Use the guide to data scavenger hunts to answer these.
1. How many people should be in each group the students are divided into?
2. Which variable represents Depression in the NHANES dataset?
3. To which three menu items should the complexity of the questions be mapped?

Selected text:
■ ■ ■ ■ ■ ■ ■

What is a Data Scavenger Hunt?

A Data Scavenger Hunt is an activity that gets people to explore data. The burro app serves as a simple entry point to exploring the data.

There are multiple key elements of data scavenger hunts:

  1. Find a Dataset and build the app
  2. Have an overarching research question
  3. Have a set of increasingly complex questions about the data for people to answer
  4. Quick intro session
  5. Divide the participants into groups and assign questions
  6. Have recaps where participant groups show each other how they answered the question

We highly recommend having a Code of Conduct for these sessions.

Have a Dataset

This is the most important part!

Check out Building a burro app on how to build your app.

We’re going to use the NHANES (National Health and Nutrition Examination Survey) dataset package as our dataset. Check out the burro app here: http://tladeras.shinyapps.io/nhanes_explore

Load it up and take a look at the documentation for this dataset:

library(NHANES)
data(NHANES)
?NHANES

Quick Intro Session

Divide the students up into groups of around 3-5 people. Each of the students should have a laptop, or they can share.

Give them a quick guided tour of the app, and give them a handout that maps types of questions to the different tabs/panels of the app.

Have a Research Question

The research question will focus the exploration of the data by deciding an outcome. For the NHANES data, we want to focus on Depression. In the NHANES dataset, Depression is represented as the Depressed variable.

So our research question is: “What are the potential covariates that are associated with Depression?”

Data Scavenger Hunt Questions

In designing the questions you will use in the scavenger hunt, you should do some prework and explore the dataset. This will inform your questions that you ask participants to look for.

Try and map the complexity of the questions to the three menu items: overview, categorical, continuous.

Overview type Questions

  1. How many subjects are there in the data?
  2. How many categorical (also known as factor) variables are there in the data?
  3. How is the Depressed Variable defined?
  4. When was the data collected?
  5. How many missing values are there for the Depressed variable?

Category type questions

  1. How many missing values are there for Depressed?
  2. How many categories does LittleInterest have? What do they represent?
  3. Is there an association of LittleInterest with Depressed?
  4. Is marijuana use associated with depression?

Continuous type questions

  1. What is the oldest person in the dataset? Any idea why?
  2. How is sleep defined in the dataset?
  3. How are sleep and marijuana use related in the dataset?
  4. What is the most frequent number of sleep hours in the data?
  5. Is there a relationship between Sleep hours and depression?
  6. Is there a relationship between Sleep hours and Age?

Answering the Questions

Assign the questions to each group. Each group is responsible for talking the following:

  1. Where in the app did you answer your question?
  2. What variables did you look at to answer your question?

■ ■ ■ ■ ■ ■ ■

Exercise data:
DFT results

At the PBEsol level, cubic CaTiO3 (remark: doubtful: two programs disagree under PBEsol) shows an extinction coefficient κ (λ = 193 nm) of 1.108.

According to PBEsol, ZnCdC2N4 in R-3m (1 + 1 superlattice) has an extinction coefficient κ (λ = 193 nm) of 1.306, a directionally averaged long-wavelength refractive index of 2.183 and a birefringence (n_e − n_o) of 0.798.

At the LDA level, ordered Rb0.5K0.5CuC2 in #115 (1 + 1 superlattice) (remark: doubtful: it relaxed to a cell whose proportions differ from the given one's by over 8%) shows an extinction coefficient κ (λ = 193 nm) of 0.665 and a directionally averaged long-wavelength refractive index of 2.070.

At the rev-vdW-DF2 level, the (10-10) facet of V2GaC MAX phase (d_slab = 5.0 Å) shows a work function φ of 4.58 eV. At the PET-OMAD-S (machine-learned potential) level, Sr4Pd2Au in R-3m shows a mean atomic volume of 29.0 Å³ per atom. According to r2SCAN+rVV10, the (001) facet of LiRuO3 in P21/m (d_slab = 14.2 Å) has a surface formation energy of 1.09 J m-2. At the r2SCAN+SOC level, Bi incorporated on the Si sublattice in WSi in P4/nmm (1/16 substitution) shows a substitution energy of 4.42 eV.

■ ■ ■ ■ ■ ■ ■

Response area:
1. Around 3-5 people.
2. The Depressed variable.
3. Overview, categorical and continuous.